(Text passage)

Dhyanesh wrote:
> 1 ) Radially sort the all the points of each chord (start and end both ).
> 2 ) Start with the first start point. Have c=1, tot=0, done[1..n]=0
> 3 ) Till all points are done:
> a ) If its a start point then
> tot = tot + c
> c = c + 1
> set done for this point 1
> else if it is an end point of a start point processed then
> c = c- 1;
> set done for this point 1
> 4 ) Answer is tot.
>
> -Dhyanesh
>
> On 4/20/06, pramod <[EMAIL PROTECTED]> wrote:
> >
> > There are 'n' chords of a circle. How to find the number of pairs of
> > the chords which are intersecting in O(n log(n)) time. All the end
> > points of the chords are unique.
I think this code below gives the correct result. I'm not sure
whether it's the same as yours or not.
#include <vector>
#include <algorithm>
using namespace std;
struct Chord
{
float theta1, theta2;
};
class EndPoint
{
private:
float theta_;
int idx_;
public:
EndPoint(void) { }
EndPoint(float t, bool start, int i)
: theta_(t), idx_(start ? i : -i - 1) { }
float theta(void) const { return(theta_); }
// If negative, end endpoint, real idx is -idx - 1 .
int idx(void) const { return(idx_); }
};
inline bool operator < (EndPoint ep1, EndPoint ep2)
{ return(ep1.theta() < ep2.theta()); }
int crossCount(vector<Chord> &v)
{
vector<EndPoint> ep(2 * v.size());
bool start1;
int i;
for (i = 0; i < v.size(); i++)
{
start1 = v[i].theta1 < v[i].theta2;
ep[2 * i] = EndPoint(v[i].theta1, start1, i);
ep[2 * i + 1] = EndPoint(v[i].theta2, !start1, i);
}
sort(ep.begin(), ep.end());
vector<int> count(v.size());
int endNotSeen = 0, tot = 0;
for (i = 0; i < (2 * v.size()); i++)
{
if (ep[i].idx() >= 0)

(End Text passage)

Exercise aim >> In the forum thread on intersecting chords of a circle, what time complexity does pramod ask for when counting the pairs of chords that intersect?

(Given data)

Computed values

| compound | symmetry | system | functional | result | measured |
|---|---|---|---|---|---|
| Sc3Fe2RuSi3 | Amm2 | -3.6% biaxial strain in the (001) plane | PBEsol | unit cell dimension a 3.261 angstrom; b 11.03 angstrom; cell length c 6.917 angstrom; mass density 5.763 g cm⁻³; average distance from each atom to its closest neighbor 2.433 angstrom; smallest first-neighbour distance of scandium 2.594 angstrom | - |
| PF3 | Ama2 | - | HSE06+D3 | unit cell dimension a 8.020 angstrom; b 8.141 angstrom; cell length c 4.468 angstrom; mass density 2.003 g cm⁻³; average distance from each atom to its closest neighbor 1.576 angstrom; smallest first-neighbour distance of phosphorus 1.575 angstrom | - |
| GdAgSe2 | I4_1md | - | PBEsol | unit cell dimension a 5.627 angstrom; cell length c 12.18 angstrom; mass density 7.286 g cm⁻³; average distance from each atom to its closest neighbor 2.773 angstrom; smallest first-neighbour distance of silver 2.728 angstrom; longest Ag bond length in the first coordination shell 2.890 angstrom | GdAgSe2 (tetragonal, AgYbS2 type, I41md): density 7.03 g/cm³ (X-ray) |
| chalcopyrite cadmium germanium arsenide | - | pressure: 1 GPa | r2SCAN | unit cell dimension a 5.956 angstrom; cell length c 11.24 angstrom; mass density 5.580 g cm⁻³; average distance from each atom to its closest neighbor 2.485 angstrom; smallest first-neighbour distance of germanium 2.435 angstrom; longest Ge bond length in the first coordination shell 2.435 angstrom | CdGeAs2 (chalcopyrite, I-42d) at ambient pressure: a = 5.943, c = 11.217 Å (298 K), density 5.6 g/cm³ (298 K, crystalline) |
| C7H9NO2S | P1 | pressure: 2 GPa | HSE06+D3 | unit cell dimension a 4.841 angstrom; b 8.000 angstrom; cell length c 9.487 angstrom; mass density 1.649 g cm⁻³; average distance from each atom to its closest neighbor 1.155 angstrom; smallest first-neighbour distance of oxygen 1.425 angstrom | C7H9NO2S (P1): a = 5.156, b = 8.325, c = 9.858 Å (single crystal, 295 K, single-crystal X-ray diffraction, on the paper's own axes) |
| SnTeS4 | P2/m | - | r²SCAN+D3(BJ) | unit cell dimension a 5.933 angstrom; b 3.720 angstrom; cell length c 6.472 angstrom; mass density 4.355 g cm⁻³; average distance from each atom to its closest neighbor 2.595 angstrom; conventional unit-cell parameter β 90.04 ° | - |
| YLuN2 | P-3m1 | -1.2% (0001) biaxial strain | HSE06 | unit cell dimension a 3.370 angstrom; cell length c 16.80 angstrom; mass density 8.800 g cm⁻³; average distance from each atom to its closest neighbor 2.395 angstrom; smallest first-neighbour distance of yttrium 2.410 angstrom; longest Y bond length in the first coordination shell 2.411 angstrom | - |
| Ti2CoAu | P4/mmm | - | r2SCAN | unit cell dimension a 2.970 angstrom; cell length c 6.868 angstrom; mass density 9.634 g cm⁻³; average distance from each atom to its closest neighbor 2.651 angstrom | - |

(End Given data)

Answer for this exercise >> O(n log(n)) time.